On Dec 23, 2007, at 7:53 AM, Cory Papenfuss wrote:

> On Sun, 23 Dec 2007, [EMAIL PROTECTED] wrote:
>
>> The agency I worked at in he eighties had a mix of Macs and Power
>> Computing clones. The clones were always problematic, and they
>> eventually ended up on the trash heap. it was Apple's idea to license
>> the op sys to clones. It didn't work, and they went back to being
>> exclusive. Looking at the stock price and the market penetration, I'd
>> say it was a very good choice. Paul -------------- Original message
>> ---------------------- From: Polyhead <[EMAIL PROTECTED]>
>>> On Sat, 22 Dec 2007 21:07:06 +0000
>
>       I was a pretty big mac guy at the time of the clones.  As I recall
> they primarily killed the clones because they were losing their  
> shirt by
> the clones cannibalizing their marketshare.  Clones were very
> price-competitive with PC's at the time.... especially on the high- 
> end.
> Apple's high-end machines have always been priced very high (and  
> generally
> not perform to match the price).  They've always made their money on
> hardware, not software.... but their software is what makes them  
> unique.
>
>       As far as the incompatibilities, that's the way PCs in general are
> when you don't have control over both the hardware and software.   
> Look at
> winders.
>
>       I'm still anxiously watching to see how the Hackintosh stuff pans
> out.  (running MacOS-X on non-Apple PC's).
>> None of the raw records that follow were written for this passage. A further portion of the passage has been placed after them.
1. monoclinic Ca₃PbTi₄O₁₂ (Pm): r²SCAN [101̄]-direction electron mass 0.66 m₀, electron mass parallel to the b-axis 0.74 m₀
2. monoclinic C₄H₁₆Cl₄CuN₆ (C2/c): r2SCAN+rVV10 mean Bader charge on copper atoms 0.96 e, mean Bader charge on carbon atoms 1.08 e, mean Bader charge on nitrogen atoms -1.31 e, mean Bader charge on hydrogen atoms 0.32 e, mean Bader charge on chlorine atoms -0.64 e
3. monoclinic CaNTe (P2₁/c): r2SCAN+rVV10 N 2p orbital occupancy per atom 3.1, band center ε_2p − E_VBM of occupied N states -7.83 eV, Te 5s orbital occupancy per atom 1.8, band center ε_5s − E_VBM of occupied Te states -9.77 eV, Te 5p orbital occupancy per atom 5.4, band center ε_5p − E_VBM of occupied Te states -1.28 eV
4. CaCO3 (P-1): HSE calculated minimum direct band gap 7.04 eV, calculated E_gap with SO coupling 6.82 eV
5. orthorhombic K₃CrO₄ (Fmm2): r2SCAN+U electron effective mass m* 12.00 m₀
6. monoclinic Ti₄Mo₂In₃C₃ (C2/c): r²SCAN main component Vzz of the EFG tensor at Mo 3.02 ×10²¹ V/m², electric field gradient asymmetry η at the molybdenum nucleus 0.39, abs(CQ) for Mo 1.61 MHz, frequency of the uppermost Mo NQR line 0.469 MHz
7. monoclinic Tl₂Cu₂US₄ (C2/m): r²SCAN electron effective mass m* 3.20 m₀
8. cubic Zr₄Os₂N (Fd3̄m): r²SCAN ωp 1.62 eV, root-mean-square Fermi velocity 2.36 ×10⁵ m/s, product of resistivity and mean free path 48.8 ×10⁻¹⁶ Ω m²
9. orthorhombic Ni₅Pt₂Si₃ (Cmc2₁): r²SCAN Ni 3d orbital occupancy per atom 8.9, occupied Ni 3d band center relative to the Fermi level -2.11 eV, Pt 5d orbital occupancy per atom 9.0, occupied Pt 5d band center relative to the Fermi level -4.05 eV, Si 3p orbital occupancy per atom 3.0, occupied Si 3p band center relative to the Fermi level -4.93 eV
10. monoclinic RbKMnBr₄ (P2₁/m): r2SCAN+U+rVV10 main component Vzz of the EFG tensor at Rb -1.50 ×10²¹ V/m², electric field gradient asymmetry η at the rubidium nucleus 0.22, abs(CQ) for Rb 4.85 MHz, frequency of the uppermost Rb NQR line 2.44 MHz, main component Vzz of the EFG tensor at K -0.86 ×10²¹ V/m², electric field gradient asymmetry η at the potassium nucleus 0.82
11. La2Mg4FeCu (Amm2): r²SCAN NN La–Fe separation 2.77 Å, NN Mg–Cu separation 2.77 Å, NN Mg–Fe separation 2.82 Å, NN La–Cu separation 2.95 Å
12. orthorhombic La₂MgZnTe₅ (Cmc2₁): r2SCAN+rVV10 V/N 29.9 Å^3/atom
13. hexagonal LaCu₃Zn₂ (P6/mmm): r²SCAN CIELAB lightness L* 81, a* value 5, b* value 8, C* value in CIELAB color space 10
14. monoclinic Ba₄PtI₃ (P2/c): r2SCAN+rVV10 calculated E_gap with SO coupling 0.00 eV
15. cubic GdAg₂In (Fm3̄m): r²SCAN (remark: metallic, and in good metals electrons carry most of the heat) K/μ 3.16, speed of longitudinal sound waves 3.53 km s⁻¹, sound velocity vT (shear mode) 1.66 km s⁻¹, average sound velocity 1.87 km s⁻¹, Debye temperature TD 201 K, minimum lattice thermal conductivity κ_min 0.49 W/m-K
16. rhombohedral Fe₄Ru₈Ga₃Ge (R3̄m): r²SCAN NN Fe–Ru separation 2.54 Å, NN Ru–Ge separation 2.56 Å, NN Ru–Ga separation 2.58 Å
17. La2NiZn3Ge4 (P-4m2): r²SCAN volumetric mass density 7.19 g/cm3
18. tetragonal HfZrGe (I4/mmm): r²SCAN interband ε2 averaged over 800–2500 nm 30
19. tetragonal Nb₂VAu₂ (I4/mmm): r²SCAN V/N 16.8 Å^3/atom
20. hexagonal BaMn₃Ge₂ (P6₃/mmc): r²SCAN Ba 5p orbital occupancy per atom 6.0, occupied Ba 5p band center relative to the Fermi level -13.73 eV, Mn 3d orbital occupancy per atom 5.5, occupied Mn 3d band center relative to the Fermi level -3.36 eV, Ge 4s orbital occupancy per atom 1.6, occupied Ge 4s band center relative to the Fermi level -8.57 eV
21. orthorhombic Nb₃O₈ (Pmma): HSE calculated band gap 0.00 eV
22. CsNaLiP (R3m): r2SCAN+rVV10 shifted to the HSE06 gap refractive index at 589 nm (E ⊥ c) 2.91, real part of the refractive index for E ∥ c at 589 nm 3.28
23. rhombohedral Y₈Bi₃AsTe₄ (R3̄m): r2SCAN+rVV10 density of states at the Fermi level with spin-orbit coupling 0.43 per eV per atom
24. monoclinic Ca(OH)₂ (C2/c): r²SCAN V/N 9.7 Å^3/atom; vs lab value: Ca(OH)2 (P-3m1): volume = 10.96 Å³/atom (298 K, diffraction)
25. monoclinic Ag₂SeS₃ (Cc): r²SCAN mean Bader basin volume V_Bader of Ag 21.3 Å3, mean Bader basin volume V_Bader of Se 20.0 Å3, mean Bader basin volume V_Bader of S 24.1 Å3
26. triclinic TlRe₃Se₄Cl₂ (P1̄): r2SCAN+rVV10 mh* (9° from a*) 1.5 m₀, effective mass of holes at 9° to the b-axis 11 m₀, m* of holes at 7° from the normal to (001) 18 m₀
27. monoclinic C₈H₁₂BrN₃O₃S (P2₁): r2SCAN+rVV10 ∂Eg/∂p -72.0 meV/GPa, calculated slope of Eg versus the natural logarithm of volume 1.19 eV, calculated aV (lowest direct gap) 1.19 eV, bulk modulus B 16.5 GPa
28. La5Ir2Cu (I4/mcm): r²SCAN V/N 27.8 Å^3/atom
29. rhombohedral BaLaMg₁₇ (R3m): r²SCAN V/N 25.6 Å^3/atom
30. C24H30Cd2N2O10 (P-1): r2SCAN+rVV10 45 component of the elastic stiffness tensor in Voigt notation 0.2 GPa, 46 component of the elastic stiffness tensor in Voigt notation -1.2 GPa, 56 component of the elastic stiffness tensor in Voigt notation -1.3 GPa
31. Ba2AuAl6Si4 (R-3m): r²SCAN formation energy per atom -0.38 eV/atom
32. orthorhombic Y₃Co₃Zn (Cmcm): r²SCAN density of states at the Fermi level 0.56 per eV per atom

Since I worked at Apple during the period that the OS/hardware  
licensing program was created and implemented, and worked extensively  
with both the Apple engineering/support and third-party manufacturer  
teams involved, I have a perhaps unique and more knowledgeable  
perspective on these issues than others on this list. Way way way too  
much to describe it all here...

Succinctly:

- Some of the third party manufacturers had some very very good  
designs in mind, none of which ever went to market although  
prototypes were made and shown.

- Most of what did get to market were OK machines, some with very  
good performance surpassing what Apple was making at the time. But  
most often they got their price advantage by using inexpensive  
components and suffered higher failure rates than what Apple was  
building. Apple, even in those days at its nadir with profitability  
and survivability sliding down the tubes faster than you can say  
"Bankrupt!" with only very rare exception built systems with  
excellent reliability and quality components. (One of the exceptions  
was the PowerBook 5300 ... an amazing tool to export profit out of  
the company through warranty repair...)

- The biggest issue with the Apple license and deliverables,  
technically, was that it constrained the 3rd party developers too  
much to innovate and build anything that was truly innovative and  
useful. Mac OS versions prior to the existence of Mac OS X was  
extremely tightly bound to the specifics of the Apple ROM and  
Motorola ... there was really no good way to do anything much  
different from what Apple did and make it compatible.

- The Apple Mac OS Licensing program was a failure. It did not expand  
the market share of Mac OS, it did not improve profits to Apple  
Computer (it has been estimated that every license-based system sold  
cost Apple Computer $300-400 in lost revenues ... and that's not  
accounting for the cost derived from cannibalizing Apple sales!), it  
did not generate good will in the hardware/software vendor  
development community, and it ended up stranding a whole lot of Apple  
customers with dead-end machines that failed rapidly and  
unrepairably. It ended up costing Apple even more money when SJ  
correctly killed it, paying the license reimbursement and termination  
penalty fees in full to the licensees. But killing it was the right  
thing to do.

The subject of OS licensing has a long and bitterly fought history at  
Apple. I won't articulate my position on it as it doesn't matter at  
all (of course I have an opinion...), but when all is said and done,  
they must be doing something right to have gone from less than 6 days  
of operating capital and $4.32 a share at the bottom in 1997 to  
having $5 billion plus cash reserve and a thrice-split stock price at  
$193+ in 10 years.

Apple hardware today is the best it's ever been and a good value for  
dollar. The fact that you can use it to run three operating systems  
(Mac OS X, Linux and Windows), all with screaming performance and  
high reliability, makes it unique in todays computer market. Mac OS X  
today is a very strong, robust, richly featured operating system,  
designed and implemented for at least a twenty year development life.

I see absolutely no point to the "hackintosh" stuff. It was *easy* to  
run Mac OS X on generic Intel PC boxes when we were building it ... I  
was directly involved in that project from 1999 to 2004, in various  
capacities ... and to anyone with good engineering skills it would  
not be difficult to backwards engineer it and make it run. But why  
buy into substandard hardware and suffer all the crap that buying  
cheap-ass PC junk implies?

Besides, Apple will fight a commercial effort of this sort tooth and  
nail, and they have the financial resources to smash it flat.